When public figures normalise humiliation and reckless accusations, they send a clear message to their followers that disrespect is acceptable. That shouting is power. That dignity is weakness. This is how public discourse decays, not through silence but through noise.

Disagreement is not the problem. Journalism depends on disagreement. However, there is a difference between challenging ideas and destroying people. In Setswana culture, disputes are resolved through dialogue and mediation, not public shouting matches and character assassination. Turning conflict into content may attract clicks, but it also corrodes trust.

The Motaso - Moeladilotlhoko episode should serve as a warning, not entertainment. Ethics are not decorative accessories to be worn when convenient.
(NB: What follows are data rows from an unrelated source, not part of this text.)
| Formula | Symmetry | System | Method | Remark | Result | experiment |
|---|---|---|---|---|---|---|
| Sc3S4 | I4/mmm | - | DFT-r2SCAN | - | rms Fermi velocity 6.12 10⁵ m/s; ωp (E ∥ a) 3.85 eV; ħω_p,b 3.85 eV; ωp,c 3.10 eV | - |
| Fe6O7 | P2_1/c | gap: own, wavelength: 589, thickness: 30 | r²SCAN+U | - | calculated offset of the absorption edge above Eg 0.36 eV; calculated Kane energy EP of the lowest direct interband transition 0.00 eV; real refractive index (589 nm) 2.52; birefringence at 589 nm 0.577 | - |
| Ti2V4C5 | C2/m | - | DFT-r2SCAN | - | mean atomic volume 10.1 Å³/atom | - |
| InP10N17 | Cm | - | DFT-HSE06 | - | magnetic moment 0.00 μB/atom | - |
| VGe | Cmcm | no spin | DFT-r2SCAN | - | D_calc 6.39 g cm⁻³; cohesion energy 4.29 eV per atom; density of states at the Fermi energy 0.583 per eV per atom | - |
| Li3Ti4O8 | Cm | - | DFT-r2SCAN | - | lowest principal plasma energy 0.79 eV; ratio of the second-largest to the largest principal plasma energy 0.56; α_sol (flat surface) 61 %; visible light transmittance of a film 200 nm thick 1 %; plasmonic figure of merit −ε′/ε″ at 555 nm 0.00; reflectivity R(λ = 555 nm) 35 % | - |
| AgBe3AlO5 | R3m | temperature: 300 | DFT-HSE06 | - | lattice thermal conductivity along the most conductive direction at room temperature from the Boltzmann transport equation with HSE06 86.90 W/(m K); mean lattice contribution to the thermal conductivity at room temperature with all elements monoisotopic (Boltzmann equation, HSE06) 63.57 W/(m K); HSE06-BTE ratio of four-phonon to total scattering for heat-conducting modes at room temperature 6.0 %; cutoff MFP giving half of the total lattice thermal conductivity at room temperature by the BTE with the HSE06 hybrid functional 38.3 nm; a-axis lattice thermal conductivity at room temperature (BTE, HSE06) 86.90 W/(m K); κ_lat along the b axis at room temperature from the phonon Boltzmann equation in HSE06 86.90 W/(m K) | - |
| YSc2Zr2N5 | C2/m | (40-3) surface | DFT-r2SCAN | - | surface energy per unit area 1.39 J/m^2 | - |
| Ti3ZnO | Cmcm | - | DFT-r2SCAN | - | D_calc 5.58 g cm⁻³; energy relative to competing phases 0 meV/atom; cohesion energy 4.96 eV per atom; density of states at the Fermi energy 0.61 per eV per atom | - |
| Cd3Sn | Pm-3m | - | r²SCAN+rVV10, from the Fermi surface | - | average plasma frequency ωp 9.49 eV | - |
| ErGa3 | Pm-3m | - | DFT-r2SCAN | - | ρ(300 K) 14.5 μΩ·cm | - |
| Ge2Sb2Te3 | R-3m | - | rev-vdW-DF2 | - | formation energy -0.03 eV per atom | - |
| HfTiNb2O6N2 | P-1 | - | DFT-r2SCAN | - | formation energy -2.74 eV per atom | - |
| LaLu3Pd2 | P4/mmm | - | DFT-r2SCAN | - | highest Γ-point phonon frequency without LO–TO splitting 133 cm^-1; min. optical phonon freq. 44 cm^-1; in-phase vibration frequency of La and its periodic replicas 63 cm^-1 | - |
| SrErS2 | R-3m | - | phonons alone in r²SCAN, at 300 K | - | r2SCAN electron mean free path at room temperature 8.7 nm | - |
| BeSnSb2 | I-42d | - | strained cells' levels (r²SCAN, without spin-orbit coupling) | - | electron DP constant 1.0 eV | - |
| ScCoGa2Al11 | P4mm | - | DFT-PBEsol | - | magnetic moment 0.00 μB/atom | - |
| Rb4Hf2(O2)F10 | Pnnm | - | r²SCAN+rVV10 | - | calculated band gap 4.45 eV | - |
| GaVO4 | P3_121 | - | DFT-HSE06 | - | calculated minimum direct band gap 5.11 eV | - |
| Cu2Ga2SeS3 | C2 | - | r²SCAN+rVV10 | - | D_calc 4.80 g cm⁻³; energy relative to competing phases 5 meV/atom; cohesion energy 3.95 eV per atom | - |
| BaMn2O3 | Immm | - | r²SCAN+U | - | maximum local magnetic moment 4.03 Bohr magnetons; magnetization 0.00 T; energetic preference for ferromagnetism over the lowest-lying alternative ordering -79 meV per magnetic atom | ordered moment 4.7 μB (for Mn, roughly, at 3 K, by neutron diffraction, on a powder) |
| Zn2SnSiAs4 | I-42m | temperature: 900, bands: hse06, carriers: electrons, doping: 19 | perturbation theory (r²SCAN) | - | electronic contribution to the dielectric constant as entered in AMSET 12.7 | - |
| witherite (BaCO3) | Pnma | - | DFT-HSE06 | - | ε∞ 2.59; lowest zone-center optical phonon frequency 75 cm^-1; highest zone-centre vibrational frequency including the LO shift 1578 cm^-1 | - |
| Ir2Si3 | P2_1/m | - | DFT-r2SCAN | - | magnetic moment 0.00 μB/atom | - |
| Ga4GeSe4 (111) | Pa-3 | - | DFT-r2SCAN | - | surface energy per unit area 0.53 J/m^2 | - |
| K4ZnGa12P10 (211) | I-43m | - | DFT-r2SCAN | may be polar | surface energy per unit area 0.82 J/m^2 | - |
| Li3MgHf12N16 | C2/m | - | DFT-r2SCAN | - | polarised reflectance contrast ΔR at 633 nm 11 points; imaginary part of the interband dielectric function averaged over 800–2500 nm 10.8; mean absorption cross section per unit volume of a small sphere in water at wavelengths from 700 to 1350 nm 12.8 μm² per μm³; mean absorption cross section per unit volume of a small sphere in water at wavelengths from 400 to 700 nm 26.5 μm² per μm³ | - |
| Rh2Sn3S3 | R-3 | (31-42) surface | r²SCAN+rVV10 | - | surface energy per unit area 1.24 J/m^2 | - |
| La3Ni2O7 | P2_1/m | - | r²SCAN+U | - | calculated minimum direct band gap 0.60 eV | - |
| K7GaSbP | C2/m | - | DFT-r2SCAN | - | mean atomic volume 55.4 Å³/atom | - |
| PbSe | Cmcm | - | HSE06 with spin-orbit coupling | - | calculated band gap 0.79 eV | PbSe (Fm-3m): band gap 0.28 eV (300 K, direct) |
| BiPdSbO6 | P312 | - | vdW-DF-cx | - | magnetic moment 0.00 μB/atom | - |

They are the foundation of journalism. Once they collapse, journalism becomes indistinguishable from gossip, abuse and spectacle.

This is not about picking sides. It is about standards. Popularity does not place anyone above basic conduct.

Influence does not excuse recklessness. If anything, it demands more restraint, not less. Ethics do not exist to protect journalists from the public. They exist to protect the public from journalists.

They remind communicators that the people they speak about have families, dignity and standing in the community. They draw a line between truth-seeking and harm.

Botswana’s media space was not built through insults and live-streamed tantrums. It was built through struggle, discipline and hard-earned credibility. To trade that legacy for fleeting online relevance is not bravery. It is vandalism.

The apology was necessary. However, it should also be instructive. It reminds us that once public trust is lost, there is no easy path back. It should not close the conversation. It should sharpen it. Because once public trust is lost, there is no platform big enough, loud enough or popular enough to bring it back.